July 20 (Bloomberg) -- An attack today by South Sudanese rebels on a town in Upper Nile state was the most serious violation yet of a cease-fire signed May 9 by President Salva Kiir and his former deputy Riek Machar, the United Nations said.
Insurgents said they attacked government positions in Nasir earlier in the day and seized control. Government troops are still battling Machar’s forces around the airport in the town near the Ethiopian border, Philip Aguer, a spokesman for the military, said in a phone interview from Juba.
“It is deplorable that this major attack comes at a time when intensive efforts are underway by mediators of the Intergovernmental Authority on Development to convince all parties to resume the suspended peace talks in Addis Ababa,” the United Nations Mission in South Sudan said in an e-mailed statement. “It is also worrying that the attack was launched in total disrespect of the presence of” cease-fire monitors from IGAD, a regional bloc mediating the crisis.
Casualties from the latest unrest are “yet to be assessed,” IGAD said. Fighting erupted in South Sudan in mid-December between factions loyal to Kiir and Machar. Thousands of people have died in the violence and at least 1 million have been displaced from their homes, according to the UN.

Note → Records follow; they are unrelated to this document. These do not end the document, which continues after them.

# A fitted model's guesses for possibly hypothetical materials (not calculations)

cubic Zn4SeS3 (P-43m, no. 215), Zn vacancy diffusion, ion charge: 2, path: the easiest by ML-r2SCAN on a learned potential's paths => migration barrier 1.12 eV
β-Al1.25In0.25Ga0.5O3/β-Al0.75In0.25GaO3 on β-Ga2O3(010) by an ML model of a dielectric-dependent hybrid with spin–orbit coupling (remark: this method failed a lab check) => electron barrier from the first layer into the second -0.23 eV
amorphous C61Si39 (2.563 g/cc) by ML-r2SCAN+rVV10 (remark: a learned potential made the glass) => Young's modulus 241 GPa
cubic tungsten (Pm-3n, no. 223), single manganese impurity atom by ML-r2SCAN meta-GGA => heat of solution from its element 0.48 eV
1L WSi2N4 contacted by Co(10-10) by ML-r2SCAN+rVV10 with HSE06 band edges (remark: this method failed a lab check) => electron barrier 0.54 eV
Mg6NiMnS8 (P4/mmm) by ML-r2SCAN+U (remark: without LO-TO splitting) => highest zone-center phonon 353 cm⁻¹
Ga2O3 (Pbcn), F on O's site by ML-HSE06 hybrid DFT (remark: further charges may be stable) => transition level above valence band (+1/0) 4.35 eV
rhombohedral Sc3Se4(10-17) surface (R-3m, no. 166) by ML-r2SCAN+D4 => work function 4.12 eV
orthorhombic BaAuGaSe3 (C222_1, no. 20) by ML-r2SCAN and r2SCAN+rVV10 => static dielectric constant 12.9
hexagonal LaCo6P4(11-20) surface (P-6m2, no. 187) by ML-RPBE => adsorption energy of N by RPBE -0.53 eV
trigonal SrMnSn2O6 (P-31m, no. 162) by ML-r2SCAN meta-GGA => formation energy -2.15 eV per atom
MgWO4(010) with a Pt3Sn(111) overlayer by ML-r2SCAN+rVV10 with HSE06 band edges => electron barrier 1.31 eV
amorphous 48.1Al2O3–51.9ZrO2 (mol%) by ML-r2SCAN+rVV10 (remark: a learned potential made the glass) => formation energy -3.39 eV/atom
monoclinic Cd2Nb (C2/m, no. 12) by ML-r2SCAN meta-GGA => plasma frequency 4.39 eV
cubic Sc6BeGa(221) surface (Pm-3, no. 200) by ML-r2SCAN meta-GGA => surface energy 1.34 J/m²
Ta2Ni/Si(001) metal-semiconductor junction, with Sc segregated at the interface by ML-r2SCAN meta-GGA => interface energy 0.00 J/m²
NiAl(110) on BiOCl(001) (matlockite structure) by ML-r2SCAN+rVV10 with HSE06 band edges => electron barrier 0.31 eV
monoclinic SrGa2I8 (C2/m, no. 12), Te on the I site (Te_I), under the most favorable growth conditions for the defect by ML-r2SCAN+rVV10 with HSE06 band edges (remark: further charges may be stable) => formation energy with Fermi level in mid gap 1.15 eV
amorphous 57.8ZnO–20.5Al2O3–21.7SiO2 (mol%) by ML-r2SCAN+rVV10 (remark: a learned potential made the glass) => density 3.94 g/cm³
amorphous 62La2O3–38Bi2O3 (mol%) by ML-r2SCAN+rVV10 (remark: a learned potential made the glass) => Young's modulus 57 GPa
6H-perovskite Ba3HoRu2O9(10-12) surface, from the bulk band edges by ML-HSE06 hybrid DFT (remark: 4f levels left out) => ionization energy 5.10 eV
trigonal Pd2AuSn2(01-12) surface (P3m1, no. 156) by ML-r2SCAN meta-GGA => work function 4.58 eV
Ba3Nb2O8(01-15)/tetragonal BaTiO3(110) by ML-r2SCAN+rVV10 (remark: this method failed a lab check) => work of separation 1.70 J/m²
Ba23ZnSn4O32 (Cmmm) by ML-r2SCANh => static dielectric constant 28.0
DyH2(111)/ZnSnSb2(100) contact by ML-r2SCAN+rVV10 with HSE06 band edges (remark: this method failed a lab check; 4f levels left out) => electron barrier 0.31 eV
Si3N4 (P63/m), Al on Si's site by ML-r2SCAN with HSE06 band edges (remark: further charges may be stable) => transition level above valence band (0/-1) 0.81 eV
orthorhombic Sc2Ti19Al39(113) surface (Pmmm, no. 47) by ML-r2SCAN meta-GGA => surface energy 1.71 J/m²
amorphous 79.6SiO2–18.4CaO–2P2O5 (mol%) by ML-r2SCAN+rVV10 (remark: a learned potential made the glass) => formation energy -3.02 eV/atom
AlInAs2(100) [zincblende (110)]/Li2O(111) by ML-r2SCAN+rVV10 with HSE06 band edges => valence offset (film less substrate) 1.34 eV
P4/mmm TlAlF4(001) on R-3m RbYS2(11-20) by ML-r2SCAN+rVV10 with HSE06 band edges => valence offset (film less substrate) -1.83 eV
ZnSe(110)/Al4CO4(110) by ML-r2SCAN+rVV10 with HSE06 band edges => valence offset (film less substrate) 1.23 eV
monoclinic potassium metavanadate(31-2) surface (Cc, no. 9) by ML-r2SCAN+rVV10 => surface energy 0.57 J/m²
crystal & symmetry & system & method & migration energy [eV] \\
\hline
CaGa$_{4}$O$_{7}$ & No. 31 & oxygen vacancy migration, ion charge: -2, path: the easiest & ML-r2SCAN on a learned potential's paths & 0.7 \\
CaAl$_{2}$O$_{4}$ & No. 62 & calcium vacancy migration, ion charge: 2, path: the easiest & ML-HSE06 on a learned potential's paths & 1.0 \\
InAsTe$_{3}$ & No. 160 & migration of the tellurium interstitial, path: the easiest & ML-r2SCAN+rVV10 on a learned potential's paths & 0.3 \\
ZrO2 & P21/c & O migration by the vacancy mechanism, charge: -2, path: the easiest & ML-r2SCAN on a learned potential's paths & 0.8 \\
BaMn$_{2}$O(SbO$_{4}$)$_{2}$ & No. 5 & barium vacancy migration, ion charge: 2, path: the easiest & ML-HSE06 on a learned potential's paths & 2.4 \\
Ba6Al2O & Fm-3m & O migration by the interstitial mechanism, path: the easiest & ML-r2SCAN on a learned potential's paths & 0.9 \\
Ca$_{2}$La$_{2}$TaNbV$_{2}$O$_{12}$ & No. 7 & vanadium vacancy migration, ion charge: 2, path: the easiest & ML-r2SCAN+U on a learned potential's paths & 2.2 \\
Tl$_{2}$Cd$_{5}$Te$_{8}$ & No. 119 & cadmium vacancy migration, ion charge: 1, path: the easiest & ML-HSE06 on a learned potential's paths & 1.0 \\
BaZrPt$_{3}$O$_{9}$ & No. 188 & migration of the barium interstitial, ion charge: 2, path: the easiest & ML-HSE06 on a learned potential's paths & 2.0 \\
Ag5Sb2 & R-3m & Sb migration by the vacancy mechanism, path: the easiest & ML-r2SCAN+rVV10 on a learned potential's paths & 0.6 \\
CaTh(PO$_{4}$)$_{2}$ & No. 14 & thorium vacancy migration, ion charge: 2, path: the easiest & ML-r2SCAN on a learned potential's paths & 3.1 \\
Zr$_{3}$MgH & No. 63 & migration of the zirconium interstitial, path: the easiest & ML-r2SCAN on a learned potential's paths & 0.5 \\
GdYH$_{2}$O$_{2}$ & No. 122 & migration of the oxygen interstitial, ion charge: -2, path: the easiest & ML-r2SCAN on a learned potential's paths & 0.9 \\
SrTa$_{4}$O$_{11}$ & No. 182 & migration of the strontium interstitial, ion charge: 2, path: the easiest & ML-r2SCAN on a learned potential's paths & 2.1 \\
NaLaSn2(P2S6)2 & P1 & P migration by the vacancy mechanism, charge: 2, path: the easiest & ML-HSE06 on a learned potential's paths & 1.1 \\
SnSe & No. 62 & selenium vacancy migration, ion charge: -2, path: the easiest & ML-r2SCAN+rVV10 on a learned potential's paths & 0.6 \\
Ta$_{3}$Ti$_{3}$Bi$_{2}$S$_{21}$ & No. 122 & migration of the bismuth interstitial, ion charge: 3, path: the easiest & ML-HSE06 on a learned potential's paths & 0.7 \\
Ba$_{2}$SnO$_{4}$ & No. 55 & barium vacancy migration, ion charge: 2, path: the easiest & ML-r2SCAN on a learned potential's paths & 0.6 \\
BaZnO$_{2}$ & No. 63 & barium vacancy migration, ion charge: 2, path: the easiest & ML-HSE06 on a learned potential's paths & 1.6 \\
Fe$_{2}$Pd$_{8}$Ag & No. 12 & iron vacancy migration, path: the easiest & ML-r2SCAN on a learned potential's paths & 1.1 \\
ZnCoO4 & P2/c & O migration by the vacancy mechanism, charge: -2, path: the easiest & ML-r2SCAN on a learned potential's paths & 1.0 \\
Ca2TiO4 & P21/c & Ca migration by the vacancy mechanism, charge: 2, path: the easiest & ML-HSE06 on a learned potential's paths & 1.2 \\
NiRh$_{2}$Se$_{4}$ & No. 227 & migration of the selenium interstitial, path: the easiest & ML-r2SCAN on a learned potential's paths & 0.4 \\
Mn$_{6}$P$_{2}$Te$_{3}$ & No. 67 & phosphorus vacancy migration, ion charge: 2, path: the easiest & ML-HSE06 on a learned potential's paths & 1.4 \\
Ba$_{4}$GeAs$_{4}$ & No. 218 & germanium vacancy migration, ion charge: 3, path: the easiest & ML-HSE06 on a learned potential's paths & 1.7 \\
ZnSnPt$_{5}$ & No. 191 & migration of the platinum interstitial, path: the easiest & ML-r2SCAN on a learned potential's paths & 1.0 \\
EuGe4Se5 & Immm & Eu migration by the vacancy mechanism, charge: 2, path: the easiest & ML-r2SCAN+rVV10 on a learned potential's paths & 1.6 \\
PdAlGe & No. 129 & palladium vacancy migration, path: the easiest & ML-r2SCAN on a learned potential's paths & 1.5 \\
K$_{3}$TlPa$_{2}$Te$_{6}$ & No. 12 & protactinium vacancy migration, ion charge: 2, path: the easiest & ML-r2SCAN+rVV10 on a learned potential's paths & 1.9 \\
ordered InAs$_{0.9375}$P$_{0.0625}$ & No. 217 & migration of the arsenic interstitial, ion charge: 3, path: the easiest & ML-HSE06 on a learned potential's paths & 0.6 \\
orthorhombic BiAgBaS3 & Cmcm, orthorhombic & silver diffusion via vacancies, ion charge: 1, path: the easiest & ML-r2SCAN on a learned potential's paths & 1.0 \\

IGAD “strongly” condemned the attack. “It is regrettable that this incident has come at a time when the mediation team just concluded consultations” with rebel leaders in Ethiopia on how to move negotiations forward, it said today by e-mail.
Machar’s forces fought in “self-defense” for the last three days around Nasir as government soldiers tried to capture Upper Nile rebel commander Gathoth Gatkuoth, spokesman Lul Ruai Koang said. The victory “paves the way” for rebels to advance on the regional capital Malakal and control oil fields at Paloch in Upper Nile in their bid to unseat Kiir and convert South Sudan into a federation of 21 states, he said.